Intel Corp. said it is accepting a recommendation from the Japan Fair Trade Commission (JFTC) to stop unfair trade practices in the Japanese market.

SAN JOSE, Calif. — Intel Corp. late Thursday (March 31) said it has accepted a recommendation from the Japan Fair Trade Commission (JFTC) to stop alleged unfair trade practices in the Japanese market.

JFTC's recommendation directs Intel's Japanese subsidiary, Intel K.K., to stop sales practices that it alleges shut out competitors from the Japanese microprocessor market.

It is unclear whether the agency will assess a penalty or will fine Intel. The JFTC has been conducting an antitrust probe against Intel since last year over alleged unfair business practices in Japan.

Issued on March 8, the JFTC recommendation alleged that Intel has abused its monopoly power to exclude fair and open competition, thereby violating provisions of Japan's Antimonopoly Act.

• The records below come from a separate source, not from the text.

Relaxed point defects in Ge2Ga2O7 (P-1)

Each is one defect in a periodic cell, named by the atoms that it adds and removes. Nearby atoms may have rearranged, and its site needn't be the most stable one. Unless it was free, the lattice is the bulk crystal's, which may come from another functional.

One interstitial H atom (Ga20Ge20HO70, charge +1), loosely relaxed in r2SCAN:
111
Lattice="7.5739 -6.475 -0.0217 1.6011 9.0785 6.0238 -1.092 -1.4328 11.9545" pbc="T T T"
O 5.664 -3.358 0.901
O 2.34 0.736 1.908
O 7.432 -6.205 2.293
Ga 3.658 -0.622 2.328
Ga 4.719 -3.883 2.421
O 1.778 -1.748 2.569
O 7.177 -1.728 2.587
O 4.175 -2.183 3.383
Ga 1.204 -0.093 3.562
Ga 6.588 -0.04 3.575
O 6.085 -4.206 3.652
Ga 7.674 -3.302 3.657
O 3.933 2.276 3.692
O 1.44 1.826 4.069
O 3.057 -0.111 4.407
O 8.459 -0.08 4.394
Ge 5.143 -4.848 5.147
O 0.231 -0.595 5.07
O 5.638 -0.567 5.081
Ge 4.061 -1.601 5.204
Ge 2.982 1.639 5.188
Ge 8.377 1.69 5.17
Ge 1.901 4.893 5.222
O 2.416 -2.498 5.343
O 7.828 -2.47 5.358
O 5.653 4.035 5.379
O 5.111 -3.051 5.825
O 2.946 3.45 5.845
O 6.764 -4.829 6.127
O 4.599 1.676 6.159
O 2.43 8.191 6.161
O 1.878 1.097 6.611
O 7.291 1.128 6.61
Ge 6.734 -3.032 6.801
Ge 0.236 0.197 6.769
Ge 5.645 0.232 6.777
Ge 4.566 3.48 6.827
Ge 3.484 6.74 6.777
O 4.064 -0.805 6.896
O 1.901 5.714 6.893
O 1.239 -1.297 7.554
O 6.645 -1.262 7.562
O 4.477 5.245 7.578
O 2.872 -3.233 7.885
O 0.703 3.287 7.92
O 6.108 3.303 7.92
Ga 4.213 -4.565 8.294
O 5.803 -3.663 8.303
Ga 2.032 1.937 8.31
Ga 7.439 1.969 8.319
O 3.626 2.836 8.323
Ga 3.094 -1.321 8.403
Ga 0.911 5.217 8.38
O 0.13 0.775 8.587
O 5.531 0.804 8.593
O 2.55 0.374 9.363
O 7.95 0.404 9.367
Ga 7.158 -4.01 9.542
O 4.451 -1.662 9.649
Ga 0.631 -0.8 9.622
Ga 6.042 -0.757 9.634
Ga 4.978 2.484 9.564
O 2.306 4.882 9.59
Ga 3.906 5.775 9.637
O 1.972 -2.133 10.032
O 7.382 -2.096 10.068
O 5.2 4.398 10.071
O 3.604 -4.076 10.363
O 1.44 2.46 10.393
O 6.825 2.469 10.405
Ge 4.594 -5.577 11.149
O 6.179 -4.528 11.054
Ge 3.514 -2.313 11.129
O 3.992 1.973 11.087
Ge 1.41 4.266 11.053
Ge 2.428 0.93 11.165
Ge 7.823 0.983 11.185
O 0.785 0.049 11.328
O 6.185 0.078 11.342
O 5.652 -7.018 11.77
O 3.471 -0.504 11.821
O 1.307 5.994 11.821
O 5.164 -2.291 12.107
O 2.976 4.231 12.106
O 2.434 -2.872 12.563
O 0.384 3.531 12.627
O 5.657 3.67 12.613
Ge 6.117 -3.775 12.761
Ge -0.3 -0.527 12.772
Ge 5.1 -0.486 12.782
H 1.083 2.758 12.755
Ge 4.017 2.786 12.763
Ge 2.935 6.029 12.809
O 2.305 1.816 12.874
O 7.832 1.76 12.887
O -0.397 1.242 13.54
O 4.977 1.27 13.546
O 6.654 -0.671 13.856
O 4.165 -1.153 14.268
O 1.998 5.361 14.291
Ga 6.858 1.249 14.392
Ga 0.389 4.51 14.403
Ga 1.466 1.148 14.452
O 3.884 3.337 14.57
O 0.914 2.887 15.358
O 6.308 2.935 15.357
Ga 3.357 5.037 15.537
Ga 4.411 1.783 15.625
O 0.646 7.364 15.645
O 5.745 0.43 16.016
O 2.381 4.51 17.038

One interstitial H atom (Ga20Ge20HO70, charge -1), loosely relaxed in r2SCAN:
111
Lattice="7.5739 -6.475 -0.0217 1.6011 9.0785 6.0238 -1.092 -1.4328 11.9545" pbc="T T T"
O 5.689 -3.359 0.887
O 2.35 0.806 1.944
O 7.44 -6.177 2.291
Ga 3.668 -0.541 2.339
Ga 4.736 -3.831 2.416
O 7.145 -1.761 2.58
O 1.776 -1.728 2.6
O 4.185 -2.144 3.371
Ga 6.682 -0.063 3.553
Ga 1.22 -0.025 3.557
O 6.096 -4.179 3.659
Ga 7.684 -3.258 3.737
O 3.864 2.384 3.656
O 1.795 4.324 3.679
O 1.385 1.83 4.124
O 3.076 -0.074 4.398
O 8.428 -0.031 4.528
Ge 5.151 -4.841 5.139
O 0.252 -0.591 5.065
O 5.648 -0.543 5.065
Ge 2.95 1.707 5.146
O 3.453 5.957 5.137
Ge 4.068 -1.576 5.183
Ge 8.377 1.711 5.201
O 2.426 -2.491 5.344
O 5.651 4.034 5.37
Ge 1.815 4.959 5.353
O 7.732 -2.433 5.466
O 5.083 -3.047 5.834
O 2.917 3.481 5.902
O 6.752 -4.832 6.14
O 4.587 1.7 6.129
O 2.441 8.21 6.193
O 1.89 1.103 6.61
O 7.271 1.166 6.639
Ge 6.685 -3.027 6.846
Ge 0.254 0.2 6.76
Ge 5.641 0.252 6.763
Ge 4.558 3.498 6.815
Ge 3.498 6.775 6.812
O 4.067 -0.792 6.88
O 1.895 5.75 7.002
O 1.258 -1.3 7.545
O 6.616 -1.249 7.593
O 4.488 5.267 7.591
O 2.884 -3.247 7.871
O 0.693 3.266 7.929
O 6.112 3.329 7.919
Ga 4.184 -4.622 8.294
O 5.776 -3.701 8.315
Ga 2.047 1.942 8.305
Ga 7.458 1.989 8.336
O 3.633 2.854 8.312
Ga 3.107 -1.347 8.377
Ga 0.898 5.179 8.463
O 0.143 0.76 8.58
O 5.528 0.821 8.584
O 2.582 0.352 9.317
O 7.959 0.416 9.374
Ga 7.168 -4.033 9.533
Ga 5.015 2.521 9.518
O 4.468 -1.7 9.608
Ga 0.645 -0.819 9.608
Ga 6.032 -0.75 9.62
O 2.301 4.842 9.66
Ga 3.879 5.775 9.652
O 1.984 -2.15 10.023
O 7.388 -2.094 9.997
O 5.216 4.428 10.057
O 3.586 -4.093 10.369
O 1.454 2.419 10.371
O 6.858 2.477 10.394
O 6.169 -4.549 11.017
O 4.071 1.971 10.997
Ge 4.605 -5.591 11.146
Ge 3.529 -2.332 11.116
Ge 2.503 0.884 11.11
Ge 1.355 4.184 11.135
Ge 7.856 0.969 11.188
O 0.833 0.02 11.305
O 6.228 0.047 11.342
O 3.553 -0.553 11.745
O 5.668 -7.01 11.793
O 1.34 5.99 11.817
O 5.128 -2.321 12.104
O 2.968 4.189 12.134
O 0.135 3.701 12.457
O 2.434 -2.838 12.583
O 5.667 3.657 12.586
Ge 6.168 -3.761 12.722
Ge 4.048 2.725 12.715
Ge -0.251 -0.493 12.779
Ge 5.151 -0.527 12.787
O 2.616 1.542 12.782
Ge 2.943 6.006 12.812
O 7.86 1.745 12.889
O -0.354 1.271 13.493
O 5.084 1.25 13.532
O 6.701 -0.736 13.904
H 1.715 3.045 13.868
Ga 0.542 4.275 14.233
O 4.196 -1.12 14.285
Ga 1.497 1.463 14.303
O 1.991 5.43 14.333
Ga 6.893 1.188 14.394
O 3.964 3.341 14.553
O 6.334 2.91 15.366
Ga 4.422 1.755 15.606
Ga 3.335 5.01 15.563
O 0.654 7.38 15.679
O 5.747 0.437 16.028
Relaxed structures: RhCo3

One point defect at a time was put into RhCo3: Rh-on-Co antisite; H interstitial; C interstitial. The perfect cell has 24 atoms. Its lattice was held, and the atoms relaxed.

RhCo3 (P63/mmc), spin-polarized, relaxed in r2SCAN:
{"group": "P6_3/mmc", "cell": {"a": 5.13, "c": 4.088}, "sites": [["Co", "6h", 0.1609, 0.3218, 0.75], ["Rh", "2c", "1/3", "2/3", 0.25]]}

RhCo3 (P63/mmc), spin-polarized, relaxed in r2SCAN+rVV10:
{"group": "P6_3/mmc", "cell": {"a": 5.112, "c": 4.074}, "sites": [["Co", "6h", 0.161, 0.322, 0.75], ["Rh", "2c", "1/3", "2/3", 0.25]]}

A neutral Rh-on-Co antisite in RhCo3 (P63/mmc), 24-atom cell, spin-polarized, relaxed in r2SCAN:
24
Lattice="5.1303 0 4.0876 -2.5651 4.443 4.0876 -2.5651 -4.443 4.0876" pbc="T T T"
Co 1.25 -0.715 3.038
Co -1.261 -0.717 3.053
Co 0.003 1.422 3.066
Co -1.326 -3.729 5.113
Rh -2.616 -1.471 5.122
Rh 2.616 -1.471 5.097
Rh 0 -1.444 5.109
Co -1.26 0.734 5.093
Co 1.26 0.734 5.126
Co 3.914 0.714 5.127
Co -2.55 3.022 5.1
Rh 0 2.954 5.109
Rh -2.57 1.456 7.096
Co 1.333 3.733 7.139
Rh 0.005 -2.987 7.211
Co 2.565 -3.011 7.153
Co -3.899 -0.71 7.167
Co -1.25 -0.715 7.181
Co 1.261 -0.717 7.166
Co -0.003 1.422 7.153
Rh 2.565 1.487 7.153
Co -0.015 -1.421 9.206
Co -1.24 0.714 9.194
Co 1.216 0.714 9.18

A neutral Rh-on-Co antisite in RhCo3 (P63/mmc), 24-atom cell, spin-polarized, relaxed in PBEsol:
24
Lattice="5.0789 0 4.0588 -2.5394 4.3984 4.0588 -2.5394 -4.3984 4.0588" pbc="T T T"
Co -1.243 -0.704 3.023
Co 1.243 -0.707 3.019
Co 0.001 1.415 3.047
Co -1.322 -3.704 5.072
Rh -2.571 -1.463 5.079
Rh 2.571 -1.463 5.068
Rh 0 -1.434 5.073
Co -1.246 0.73 5.066
Co 1.246 0.73 5.08
Co 3.862 0.71 5.078
Rh 0 2.931 5.073
Co -2.534 2.985 5.065
Co 2.539 -2.979 7.103
Rh 0.004 -2.949 7.14
Co -3.857 -0.706 7.106
Co -1.243 -0.707 7.127
Co 1.243 -0.704 7.124
Rh -2.543 1.449 7.066
Co -0.001 1.415 7.1
Rh 2.539 1.473 7.103
Co 1.317 3.693 7.099
Co -0.005 -1.413 9.141
Co -1.218 0.694 9.134
Co 1.217 0.71 9.128

A neutral H interstitial in RhCo3 (P63/mmc), 24-atom cell, spin-polarized, relaxed in r2SCAN:
{"group": "P-1", "cell": {"a": 6.56, "b": 6.56, "c": 6.56, "alpha": 85.27, "beta": 85.27, "gamma": 85.27}, "sites": [["Co", "2i", 0.0787, 0.7563, 0.9184], ["Co", "2i", 0.084, 0.9211, 0.2382], ["Co", "2i", 0.0926, 0.2553, 0.4088], ["Co", "2i", 0.2442, 0.0832, 0.9221], ["Co", "2i", 0.251, 0.4127, 0.0894], ["Co", "2i", 0.2542, 0.5768, 0.4153], ["Co", "2i", 0.4111, 0.0897, 0.2492], ["Co", "2i", 0.4155, 0.2577, 0.577], ["Co", "2i", 0.4243, 0.583, 0.7452], ["H", "1b", 0, 0, 0.5], ["Rh", "2i", 0.0845, 0.4179, 0.7517], ["Rh", "2i", 0.255, 0.9145, 0.5844], ["Rh", "2i", 0.4177, 0.7504, 0.0831]]}

A neutral H interstitial in RhCo3 (P63/mmc), 24-atom cell, spin-polarized, relaxed in PBEsol:
{"group": "P-1", "cell": {"a": 6.501, "b": 6.501, "c": 6.501, "alpha": 85.15, "beta": 85.15, "gamma": 85.15}, "sites": [["Co", "2i", 0.0788, 0.7604, 0.9158], ["Co", "2i", 0.0838, 0.9227, 0.2446], ["Co", "2i", 0.09, 0.2486, 0.41], ["Co", "2i", 0.2446, 0.0825, 0.9222], ["Co", "2i", 0.2543, 0.4093, 0.0909], ["Co", "2i", 0.2576, 0.5777, 0.4161], ["Co", "2i", 0.4117, 0.0886, 0.2503], ["Co", "2i", 0.4177, 0.2549, 0.5767], ["Co", "2i", 0.4231, 0.5837, 0.7438], ["H", "1c", 0, 0.5, 0], ["Rh", "2i", 0.0852, 0.4148, 0.7436], ["Rh", "2i", 0.2494, 0.9166, 0.583], ["Rh", "2i", 0.4177, 0.7508, 0.0834]]}

A neutral C interstitial in RhCo3 (P63/mmc), 24-atom cell, spin-polarized, relaxed in r2SCAN:
{"group": "R-3", "cell": {"a": 8.886, "c": 12.263}, "sites": [["C", "3a", 0, 0, 0], ["Co", "18f", 0.0003, 0.84, 0.4172], ["Co", "18f", 0.0003, 0.171, 0.9116], ["Co", "18f", 0.0005, 0.1621, 0.2499], ["Rh", "18f", 0.001, 0.3312, 0.4154]]}

A neutral C interstitial in RhCo3 (P63/mmc), 24-atom cell, spin-polarized, relaxed in PBEsol:
{"group": "R-3", "cell": {"a": 8.797, "c": 12.176}, "sites": [["C", "3a", 0, 0, 0], ["Co", "18f", 0, 0.1626, 0.2503], ["Co", "18f", 0, 0.1613, 0.5832], ["Co", "18f", 0.0006, 0.1712, 0.9127], ["Rh", "18f", 0.0017, 0.3313, 0.4155]]}

A neutral C interstitial in RhCo3 (P63/mmc), 24-atom cell, spin-polarized, relaxed in r2SCAN+rVV10:
{"group": "R-3", "cell": {"a": 8.855, "c": 12.223}, "sites": [["C", "3a", 0, 0, 0], ["Co", "18f", 0.0003, 0.8399, 0.4172], ["Co", "18f", 0.0004, 0.1712, 0.9116], ["Co", "18f", 0.0005, 0.1621, 0.2499], ["Rh", "18f", 0.0009, 0.3312, 0.4153]]}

The findings reveal that Intel used illegal tactics to stop Advanced Micro Devices Inc.'s increasing market share by imposing limitations on Japanese PC manufacturers.

Although Intel said it accepts the recommendation, it also disagreed with the facts underlying the JFTC's allegations and the application of law in its recommendation. Intel said it continues to believe its business practices are both fair and lawful, but added that the cease-and-desist provisions of the recommendation will not prevent it from continuing to meet customer requirements.

"Intel respectfully disagrees with the allegations contained in the recommendation, but in order to continue to focus on the needs of customers and consumers, and continue to provide them with the best products and service, we have decided to accept the recommendation," Bruce Sewell, Intel's vice president and general counsel, said in a statement.

"We believe the recommendation's cease-and-desist provisions define a workable framework that enables us to continue to provide competitive pricing to our customers, and benefits consumers and the Japanese economy," he said. "We do not accept the recommendation's allegations in its fact findings and the application of law. We believe the allegations misinterpret important aspects of our business practices and fail to take into account the competitive environment within which Intel and its customers compete."

JFTC has been conducting an antitrust probe against Intel since last April. The agency searched several locations, including Intel Japan's headquarters. It also interviewed two competitors and five major Japanese PC manufacturers: Fujitsu, Hitachi, NEC, Sony and Toshiba.

Intel, AMD and Transmeta supply virtually all microprocessors sold to PC manufacturers in Japan, and non-Intel processors accounted for only 24 percent of the Japanese market in 2002. With Intel's rebates, the non-Intel share dropped to 11 percent in 2003, according to the agency's findings.

Intel has allegedly offered commissions to customers when they used only its processors or limited their use of non-Intel processors to less than 10 percent of their total orders. The JFTC alleges that Intel's sales tactics shut out competitors in the Japanese microprocessor market in violation of its antitrust laws.